A social anxiety simulator, a clown challenge and a battle between two feet were among the games that dozens of current and former students invented on a two-day deadline at Global Game Jam Halifax.
For the second consecutive year Dalhousie University hosted a local edition of the self-titled “world’s largest game creation event.”
Participants with varying levels of experience had 48 hours to create a video game with the theme of “Make Me Laugh.”
Gabriel Savard participated in his second consecutive Halifax event this year and told The Signal it helped determine his career plan.

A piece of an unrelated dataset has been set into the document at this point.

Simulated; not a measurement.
{"material": "amorphous Si₇₆H₂₄ at 2.240 g/cm³", "nominal_atomic_percent": {"H": 24.0, "Si": 76.0}, "how_its_cells_were_made": "Learned potentials (NEPs) cooled 6 melts of about 118 atoms (starting temperature 1800 to 2100 K) at 4.1 to 70 K/ps, at the stated density. Of several coolings of each, the amorphous one of lowest energy was annealed by the learned potential PET-MAD. The amorphous ones were 6 from NEP89. VASP, in r²SCAN+rVV10 without spin, then relaxed each glass's atoms at 0 K. Springs hindered gas molecules from forming while it was hot. The density is an input. So fast a quench leaves far more dangling bonds than a real film has, and the composition may really crystallise or unmix.", "cell": "Number 1 of 6. One cell's values scatter about the glass's.", "atoms_in_the_cell": {"H": 28, "Si": 89}, "structure": {"method": "A learned potential's quench, last relaxed in r²SCAN+rVV10 by our DFT code.", "cubic_cell_side_angstrom": 12.329, "positions_angstrom": {"H": [[6.12, 9.54, 7.77], [12.29, 1.59, 5.51], [11.38, 6.99, 12.03], [11.88, 1.19, 11.03], [7.87, 1.87, 9.74], [1.34, 0.19, 7.11], [10.72, 1.77, 9.78], [5.83, 3.14, 6.51], [3.62, 1.54, 8.3], [1.84, 2.62, 8.63], [7.93, 2.61, 7.28], [8.65, 5.41, 10.51], [9.06, 4.59, 6.8], [10.22, 7.73, 10.61], [3.3, 11.54, 7.3], [7.68, 9.54, 5.98], [5.79, 3.36, 8.67], [2.11, 4.6, 7.35], [10.05, 2.25, 11.49], [9.88, 5.53, 8.89], [11.15, 4.26, 10.47], [11.44, 5.38, 2.95], [0.66, 7.19, 7.95], [0.96, 3.22, 10.54], [4.73, 1.0, 6.38], [8.11, 3.8, 9.13], [9.63, 9.94, 9.89], [7.37, 5.77, 6.38]], "Si": [[9.12, 3.91, 3.87], [7.32, 1.79, 0.64], [2.16, 3.97, 10.99], [6.73, 4.04, 9.62], [5.61, 10.8, 12.11], [6.46, 1.79, 2.86], [3.47, 3.64, 2.22], [0.24, 8.06, 2.73], [9.39, 10.64, 0.07], [8.0, 10.67, 3.63], [0.62, 12.18, 8.38], [1.72, 6.93, 1.31], [6.05, 3.36, 11.76], [10.09, 10.24, 7.24], [0.41, 6.77, 9.37], [0.43, 0.22, 11.72], [2.5, 6.0, 10.0], [8.75, 5.18, 11.97], [4.95, 6.89, 0.81], [0.74, 7.55, 5.01], [6.06, 11.2, 4.74], [10.75, 6.66, 2.61], [7.25, 7.13, 3.91], [3.54, 6.89, 2.76], [9.74, 11.23, 2.24], [5.44, 3.78, 3.45], [1.85, 3.71, 3.93], [0.22, 8.96, 10.37], [11.1, 1.31, 8.41], [4.09, 11.91, 1.12], [6.35, 6.33, 9.35], [6.7, 8.69, 6.69], [10.47, 3.03, 2.2], [11.59, 3.38, 7.39], [10.22, 4.54, 5.88], [1.12, 12.1, 3.08], [3.75, 8.94, 8.83], [11.54, 10.76, 5.51], [1.1, 1.27, 1.34], [9.3, 2.98, 0.22], [8.29, 1.76, 4.3], [6.66, 5.27, 0.66], [0.39, 3.34, 2.13], [11.02, 6.75, 5.96], [9.25, 12.3, 7.9], [10.09, 6.84, 0.44], [5.8, 11.94, 8.91], [5.93, 0.17, 6.65], [4.36, 9.67, 4.89], [3.06, 7.42, 11.78], [2.44, 9.58, 10.74], [11.24, 4.97, 9.16], [9.69, 7.92, 7.51], [10.13, 0.96, 3.18], [7.42, 8.82, 2.39], [4.13, 5.86, 6.24], [3.96, 2.55, 11.21], [9.33, 8.48, 9.7], [3.55, 9.2, 2.76], [7.25, 5.07, 2.95], [1.57, 3.2, 7.29], [3.31, 1.72, 0.91], [7.91, 1.32, 6.54], [3.97, 0.89, 9.6], [7.81, 0.39, 9.7], [11.85, 0.5, 4.6], [5.43, 9.1, 1.38], [8.46, 8.51, 0.33], [2.44, 10.24, 0.99], [0.23, 10.22, 1.86], [2.96, 0.06, 4.57], [7.66, 6.76, 7.46], [2.41, 5.92, 4.63], [4.15, 6.63, 8.5], [1.0, 9.48, 6.34], [10.07, 9.75, 4.06], [12.15, 9.99, 8.3], [4.88, 0.13, 3.23], [9.52, 7.51, 4.34], [2.1, 11.94, 10.19], [2.75, 2.28, 5.52], [4.72, 3.64, 5.67], [3.18, 10.13, 6.82], [5.59, 9.88, 9.96], [7.19, 8.21, 10.58], [1.8, 4.67, 0.86], [7.62, 12.04, 11.91], [11.65, 10.47, 12.01], [5.35, 7.57, 5.19]]}}, "density": {"method": "It's an input.", "g_per_cm3": 2.24}, "pressure": {"method": "The static pressure at that density, in r²SCAN+rVV10 by our DFT code.", "known_error": "It was within 1.5 GPa of VASP's in 19 films. It depends on the quench, and isn't a prediction of a deposited film's stress.", "gpa": 4.0}, "thermal_conductivity": {"method": "Calculated by the harmonic theory of Allen and Feldman, in r²SCAN+rVV10 without spin, by our plane-wave PAW DFT code. That relaxed the cell's atoms again at its volume, to 0.003 eV/Å, and found its force constants by perturbation theory, at 500 eV and the k-point (¼, ¼, ¼). They were interpolated to 4×4×4 wavevectors. The long-ranged forces of the Born charges are left out in this cell, where the filled and empty levels at that k-point, which may be a defect's, lie within 0.5 eV, and the levels there are smeared by 0.05 eV. A mode's diffusivity sums its couplings to the others by the heat flux, and we gave that sum's delta function a Gaussian's standard deviation of 1.2 meV, which is four spacings of the lower half of the modes. The modes have Bose–Einstein statistics, and the structure is frozen at every temperature. Anharmonicity, the long free paths of sound waves, any electrons' heat and a film's interfaces are left out.", "known_error": "It failed its check, and can read far too low. For 17 films of silicon nitride, silicon and carbon at room temperature, it gave a median 0.7 of the measured value, and 0.4 to 1.0 for eight in ten. It told them apart no better than one constant does. Hydrogenated silicon came out at a third of the measured value, and a bulk diamond-like carbon at under a tenth. Three carbon films read 0.8 to 1.5 at room temperature, and 0.4 to 0.9 at 100 K.", "at_300_k_w_per_m_k": 0.573, "along_x_y_and_z_at_300_k_w_per_m_k": [0.561, 0.586, 0.572], "by_temperature_w_per_m_k": {"100 K": 0.355, "150 K": 0.453, "200 K": 0.512, "250 K": 0.549, "300 K": 0.573, "400 K": 0.6, "500 K": 0.614, "600 K": 0.622}}, "run_times": ["r²SCAN+rVV10 relaxation, perturbation theory and Allen–Feldman sums in our DFT code (117 atoms): 1,426 s on 16 vCPUs (AMD EPYC)."]}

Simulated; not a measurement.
{"formula": "Ba2In2Sn5", "space_group": "P4/mmm", "property": "relaxed structure and formation energy", "method": {"name": "r²SCAN", "program": "dft", "known_error": "On alloys and other crystals with few anions or none in our tests, it missed measured formation enthalpies by 0.05 eV per atom and volumes by 1.5% on average. Its competing phases and elements may have used any of our builds. Put on one zero, their energies agreed within 0.13 meV per atom in nine of ten, but about one magnetic run in fifty ended in another state."}, "notes": ["A learned potential took the relaxation's first steps, and DFT finished it. No distortion of lower symmetry was looked for, except any that an order of spins or orbitals brings, so the crystal may be unstable against one.", "The values with spin–orbit coupling rest on a further run, with no atom moved. All the others leave it out.", "The hull is built from a list of measured and predicted phases of these elements, in the same method. Most of those were relaxed by a learned potential and then loosely by DFT, which in a few left the potential's cell as it was.", "The states at the Fermi level are averaged over about 0.1 eV.", "A label such as Ba1 counts that element's sites, in the structure's order.", "The formation energy is relative to bcc Ba, tetragonal In and grey Sn.", "Our list of phases has no other structure of this formula, so none was compared.", "r²SCAN puts grey tin, the reference for Sn, about 0.1 eV per atom too far below white tin, the metal (against the real difference in Mehl et al., arXiv:2010.07168). So a metal's formation energy can be about 0.1 eV too high for each Sn atom, as our fit to measured intermetallics also finds, with a wide scatter. That changes its energy above the hull only where elemental Sn is a competing phase."], "values": {"formation_energy_eV_per_atom": -0.376, "energy_above_hull_meV_per_atom": 114, "cohesive_energy_eV_per_atom": 3.17, "band_gap_eV": 0.0, "states_at_fermi_level_per_eV_per_atom": 0.5, "unenhanced_sommerfeld_coefficient_mJ_per_K2_per_mol_of_atoms": 1.18, "density_g_per_cm3": 6.51, "volume_Å3_per_atom": 31.14, "magnetic_order": "none", "formation_energy_with_spin_orbit_eV_per_atom": -0.378, "band_gap_with_spin_orbit_eV": 0.0, "states_at_fermi_level_with_spin_orbit_per_eV_per_atom": 0.52, "dimensions_of_bonding": 3, "is_polar": false, "nearest_neighbours_Å": {"In–In": 2.82, "In–Sn": 3.0, "Ba–Sn": 3.55, "Ba–In": 3.82}, "neighbours": {"Ba1": "12 Sn at 3.55 Å [cuboctahedron]", "Ba2": "8 In at 3.82 Å and 8 Sn at 3.95 Å", "In": "1 In at 2.82 Å, 4 Sn at 3.00 Å and 4 Ba at 3.82 Å", "Sn1": "4 Ba at 3.55 Å and 8 Sn at 3.55 Å [cuboctahedron]", "Sn2": "2 In at 3.00 Å (113° apart), 6 Sn at 3.55 Å and 4 Ba (2 at 3.55 and 2 at 3.95 Å) [distorted cuboctahedron]"}, "lowest_mixture_of_other_formulas": [{"formula": "BaSn2", "space_group": "P-3m1", "share_of_atoms": 0.5, "formation_energy_eV_per_atom": -0.696, "structure_is_from": "the Materials Project"}, {"formula": "BaIn4", "space_group": "I4/mmm", "share_of_atoms": 0.278, "formation_energy_eV_per_atom": -0.513, "structure_is_from": "the Materials Project"}, {"formula": "Sn", "share_of_atoms": 0.222}], "energy_above_that_mixture_meV_per_atom": 114}, "structure": {"cell": {"a": 5.016, "c": 11.138}, "sites": [["Ba", "1a", 0, 0, 0], ["Ba", "1b", 0, 0, 0.5], ["In", "2h", 0.5, 0.5, 0.3733], ["Sn", "1c", 0.5, 0.5, 0], ["Sn", "4i", 0, 0.5, 0.2256]], "relaxed_in": "r²SCAN", "before_relaxation": {"source": "a calculated one from the Alexandria database", "space_group": "P4/mmm", "cell": {"a": 4.978, "c": 11.482}, "sites": [["Ba", "1a", 0, 0, 0], ["Ba", "1b", 0, 0, 0.5], ["In", "2h", 0.5, 0.5, 0.3761], ["Sn", "1c", 0.5, 0.5, 0], ["Sn", "4i", 0, 0.5, 0.2216]]}}, "notes_on_the_results": {"notes": ["No moments survive from a start with parallel spins."]}, "run_times": {"relaxation_and_ground_state": ["The learned potential PET-MAD, first guess at the structure, which DFT may not use (9 atoms): 19 s on 4 vCPUs (Intel Xeon).", "r²SCAN single point, 4 runs (9 atoms): from 8 s (128 k-points, light settings) to 12 s (128 k-points, spin-polarised, light settings) on 4 vCPUs (Intel Xeon), summing to 44 s.", "r²SCAN relaxation (9 atoms, 128 k-points, 5 steps): 22 s on 4 vCPUs (Intel Xeon).", "r²SCAN relaxation (9 atoms, 294 k-points, 4 steps): 14 s on 16 vCPUs (AMD EPYC).", "r²SCAN single point with band energies (9 atoms, 192 k-points, bands at 102 k-points): 11 s on 16 vCPUs (AMD EPYC).", "r²SCAN single point with density of states (9 atoms, 64 k-points, 512-point k-mesh for the density of states): 18 s on 4 vCPUs (AMD EPYC).", "r²SCAN+SOC single point with density of states (9 atoms, 64 k-points, 512-point k-mesh for the density of states): 18 s on 16 vCPUs (AMD EPYC).", "Together these used 18 vCPU-minutes."]}}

“Last year I was in my first year of computer science, so I wasn’t sure what I wanted to do yet,” Savard said. “Testing at Game Jam made me realize video game development is what I want to do.”
This year Savard and his team, called Team Team Name, created Traverse the Clownverse in which the player is a clown that tries to make a crowd laugh. As the player moves through levels it becomes increasingly harder to draw the chuckles.
At this year’s event Savard’s plan for the weekend was to add a new game to his portfolio and to simply enjoy a weekend surrounded by others who are passionate about developing video games.
“Just seeing all these people in this community is amazing, that you don’t see all the time.”
At first Owen Stuttard and a group of fellow Dal engineering alumni had no idea how to create a video game. However, by the end of the weekend, his team had birthed Foot Fighters, a multiplayer arena game in which feet shoot feathers at each other until one of the feet dies.
“Obviously there are a few things that aren’t perfect in it,” said Stuttard, whose team shares the same name as their game. “But coming out we were like, this is an actual game that is fun to play, which is wild to come from nothing.”
Novice programmers are bound to make mistakes but Stuttard’s group found a way to capitalize on their blunders.
When they created Foot Fighters they made a mistake while programming a button on an XBox remote. The error made the foot shoot swiftly to the other side of the arena. The group integrated the glitch into the final version because they liked how goofy it looked.
Stuttard said he and his team felt the pressure of the 48-hour cutoff point, but as engineering graduates tight deadlines are nothing new and Stuttard wasn’t complaining.
“This is great, this is awesome,” he said.
Brave new things
California-based Global Game Jam said it hosted events in 800 locations, across 108 countries, in 2023. The U.S. nonprofit reported that 40,000 participants created 7,600 games worldwide.
Dalhousie computer science professor Rina Wehbe is an organizer of the Halifax challenge and said this year’s event was one of the biggest in Canada, with participants designing over 40 games. She added she was happy to see people who were brave enough to learn new things.
“You don’t have to be a game designer, you don’t have to do something you’re really good at,” Wehbe said. “In fact, I suggest you do something you’ve not done before or you’re not really good at so you learn a new skill.”